Is this hypothesis, however, true? Do UFO sightings closely follow population or are there other, less comforting, factors at work?
In this short series of posts, we will build a statistical model of UFO sightings in the United States, based on data previously scraped from the National UFO Reporting Centre and see how well we can predict the rate of UFO sightings based on state population.
This series of posts is part tutorial and part exploration of a set of modelling tools and techniques. Specifically, we will use Generalized Linear Models (GLMs), Bayesian inference, and the Stan probabilistic programming language to unveil the relationship between unsuspecting populations of US states and the dread sightings of extraterrestrial truth that they experience.
Data
As mentioned, we will rely on data from NUFORC for extraterrestrial sightings.
For population data, we can rely on the the FRED database for historical US state-level census data. The combination of these datasets provides us with a count of UFO sightings per year for each state, and the population of that state in that year.
The downloading and scraping code is included here:
For ease, we will treat each year’s count of sightings as independent from the previous year’s — we do not make an assumption that the number of sightings in each year is based on the number of sightings in the previous year, but is rather due to the unknowable schemes of alien minds. (If extraterrestrials visitors were colonising areas in secrecy rather than making sporadic visits, and thus being seen repeatedly, we might not want to make such a bold assumption.) Each annual count will be treated as an individual, independent data point relating population to count, with each observation tagged by state.
For simplicity, particularly in building later models, we will restrict ourselves to sightings post 1990, roughly reflecting a period in which the NUFORC data sees a significant increase in reporting and thus relies less on historical reports. (NUFORC’s phone hotline has existed since 1974, and its web form since 1998.)
An Awful Simplicity
To begin, we start with the most basic form of model: a simple linear relationship between the count of sightings and the population of the state at that time. If sightings were purely dependent on population, it might be reasonable to assume that such a model would fit the data fairly well.
This relationship can be plotted with relative ease using the geom_smooth()
function of ggplot2
in R. For opening our eyes to the awful truth contained in the data, this is a useful first step.
While this graph does seem to support the argument that sightings increase with population in general, a closer inspection shows that the individual data points are clearly clustered. If we highlight the location of each data point, colouring points by US state, this becomes clearer:
This strongly suggests that, in preference to the simple linear model across all sightings, we might instead fit a linear model individually to each state:
The code to produce the above graphs from the NUFORC and FRED data is given below:
Result
The plots shown here strongly indicate that the rate of dread interplanetary visitations per capita varies differently per state. It seems, therefore, that while the number of sightings is generally proportional to population, the specific relationship is state-dependent.
This simple linear model is, however, entirely unsatisfactory in describing the data, despite its support for the argument that different states have different underlying rates of sightings.
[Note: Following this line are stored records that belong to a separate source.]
At the ML-r2SCAN with HSE06 band edges level, ZrSi on top of AlGaN2(0001) (remark: this method failed a lab check) shows a barrier height Φ_Bn of 1.42 eV.

According to ML-r2SCAN with HSE06 band edges, PtZn on top of AlN(10-10) (remark: this method failed a lab check) has a barrier height Φ_Bn of 3.23 eV.

At the ML-r2SCAN with HSE06 band edges level, VIr on top of AlP(001) (remark: this method failed a lab check) shows a barrier height Φ_Bn of 0.70 eV.

According to ML-r2SCAN with HSE06 band edges, CuTe on top of AlGaSb2(110) (remark: this method failed a lab check) has a barrier height Φ_Bn of 0.52 eV.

| crystal | symmetry | case | functional | result |
|---|---|---|---|---|
| BaAl3 | R-3m | (11-26) surface | ML-DFT-r2SCAN | work function Φ 2.9 eV |
| TlAc3O6 | Cmcm | - | ML-DFT-r2SCAN | formation energy from the elements -2.9 eV/atom |
| Pd3Sn/Ge (110) | - | - | ML-DFT-r2SCAN | γ_int 0.3 J m⁻² |
| interface between Zn (0001) and Li2CO3 (001) (zabuyelite type) | - | - | ML-r2SCAN+rVV10 with HSE06 band edges | Schottky barrier Φn 3.6 eV |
Output of a DFT surrogate for materials that may not exist (not calculations)

Compound; Symmetry; Method; Elastic stiffness C12 [GPa]
monoclinic Mg2Cu2Sc3; C2/m, No. 12; ML-r2SCAN; 48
formula	space group	system	method	remark	result
Ag$_3$GaSc$_4$	#166	-	ML-r2SCAN, quasi-harmonic to first order	-	mean linear thermal expansion at 300 K by r2SCAN 14.0 10⁻⁶/K
Zr$_2$Ni/ZnS (110) interface	-	-	ML-r2SCAN with HSE06 band edges	this method failed a lab check	electron barrier 0.98 eV
Au (111) on top of CaZrO$_3$ (001)	-	-	ML-r2SCAN+rVV10 with HSE06 band edges	-	electron barrier 2.66 eV
Fe$_4$La$_8$Sc	#139	-	ML-r²SCAN	-	estimated band gap 0.00 eV
amorphous SiSrLaO$_x$N$_y$ (Si:Sr:La = 65:23:12, O:N = 86:14)	-	-	ML-r²SCAN	a learned potential made the glass	formation energy -2.84 eV/atom
Ga$_{20}$Gd$_{12}$O$_{47}$S (001)	#1	-	ML-r²SCAN	-	surface energy 1.31 J/m2
YMg2Pt	Cmcm	neutral Y vacancy, Y-rich	ML-r²SCAN	-	formation energy 2.95 eV
LiNaO	#139	-	ML-r2SCAN, quasi-harmonic to first order	-	mean linear thermal expansion at 300 K by r2SCAN 24.6 10⁻⁶/K
As$_9$B$_8$SbSn	#216	-	ML-r²SCAN	-	static dielectric constant 12.7
B$_2$HC$_2$Cl$_7$O$_3$	#14	-	ML-r2SCAN+rVV10	-	formation energy -1.08 eV/atom
Mo$_2$NdO$_8$Tl	#126	vacant Tl site	ML-PBE0	further charges may be stable; 4f levels left out	transition level above valence band (0/-1) 1.01 eV
CrPt5Sb	P4/mmm	(001) surface	ML-r²SCAN	-	surface energy 1.15 J/m2
Al$_2$PtSiSr$_2$	#189	-	ML-r²SCAN	-	estimated band gap 0.00 eV
amorphous Sn$_{0.68}$Al$_{0.25}$Ge$_{0.07}$O$_{1.875}$	-	-	ML-r2SCAN+rVV10	a learned potential made the glass	Young's modulus 136 GPa
single-layer BiOCl in contact with Mo (111)	-	-	ML-r2SCAN+rVV10	-	unrelaxed work of separation 0.76 J/m²
CdCuP$_5$Si$_3$	#1	-	ML-HSE	-	estimated band gap 1.59 eV
Nb$_{12}$Ni$_3$Rh$_9$W$_4$Zr$_4$	#25	neutral vacant Zr site, Zr-rich	ML-r²SCAN	-	formation energy 3.44 eV
Zr3RbAsBr4Cl6	Imm2	(010) surface, from the bulk band edges	ML-r2SCAN+rVV10	-	ionization potential 6.35 eV
hexagonal SrPd$_5$ (0001) on top of cubic TaN (100)	-	-	ML-r2SCAN+rVV10	this method failed a lab check	work of separation 3.10 J/m²
ordered InAgSe$_{0.25}$S$_{1.75}$	#1	H at an interstitial site	ML-DD-RSH-CAM	further charges may be stable	transition level above valence band (+1/0) 1.85 eV
BeGa$_2$N$_4$Sn	#82	-	ML-DD-RSH-CAM with spin-orbit coupling	-	estimated band gap 3.12 eV
Ta5Sn2N3	R-3m	-	ML-r²SCAN	-	shear modulus 73 GPa
Au2TiZn3	P4/mmm	-	ML-r²SCAN	-	shear modulus 38.7 GPa
NiV2O6	P21/c	(111) surface	ML-r²SCAN	-	surface energy 0.66 J/m2
In0.0625Ga0.9375N/In0.25Al0.75N on In0.1875Al0.8125N(0001)	-	-	ML-HSE06 + SOC	this method failed a lab check	electron barrier from the first layer into the second 0.25 eV
Al$_3$SbTe$_6$	#163	temperature: 300	ML-r2SCAN+rVV10	-	mean lattice thermal conductivity with one isotope of each element at 300 K by the Boltzmann equation in r2SCAN 1.09 W/(m K)
AlLaPd$_2$Y$_2$	#72	-	ML-r²SCAN	-	bulk modulus 71 GPa
amorphous As47Te44Se9	-	-	ML-HSE	a learned potential made the glass	estimated gap without tail states 1.44 eV
amorphous SiO$_2$/HfO$_2$ interface with 3.6×10¹⁴ cations per cm² (50% Ge, 50% Rb) added as an oxide layer	-	-	ML-r²SCAN	a learned potential made the glass; this method failed a lab check; the HfO2 is largely crystalline	threshold shift -1.088 V
PdVTe4	Cm	(11-2) surface	ML-r2SCAN+rVV10	-	work function 4.98 eV
Hf6Zr2Sc15Co20Ir3	I4mm	-	ML-r²SCAN	-	formation energy -0.45 eV/atom
Co$_6$FeGa$_2$IrZr$_2$	#123	neutral vacant Zr site, Zr-rich	ML-r²SCAN	-	formation energy 3.06 eV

In the next post, therefore, we will delve deeper into the unsettling relationships between UFO sightings and the innocent humans to which they are drawn. To do so, we will have to consider a class of techniques that go beyond the normal distribution that underpins key assumptions of the simple linear models used here, and so move into the eldritch world of generalized linear models.
Great work. The shell script doesn’t work for me. I’m wondering whether you can share the data in a github repo. Thanks in advance.
I really should put all this code up in github. I’ve been a little wary of sharing datasets like the scraped NUFORC one as they’re all from other people and projects, but given that all of this is public I think it should be reasonable to share CSVs to allow reproducability. I’ll look into it very soon!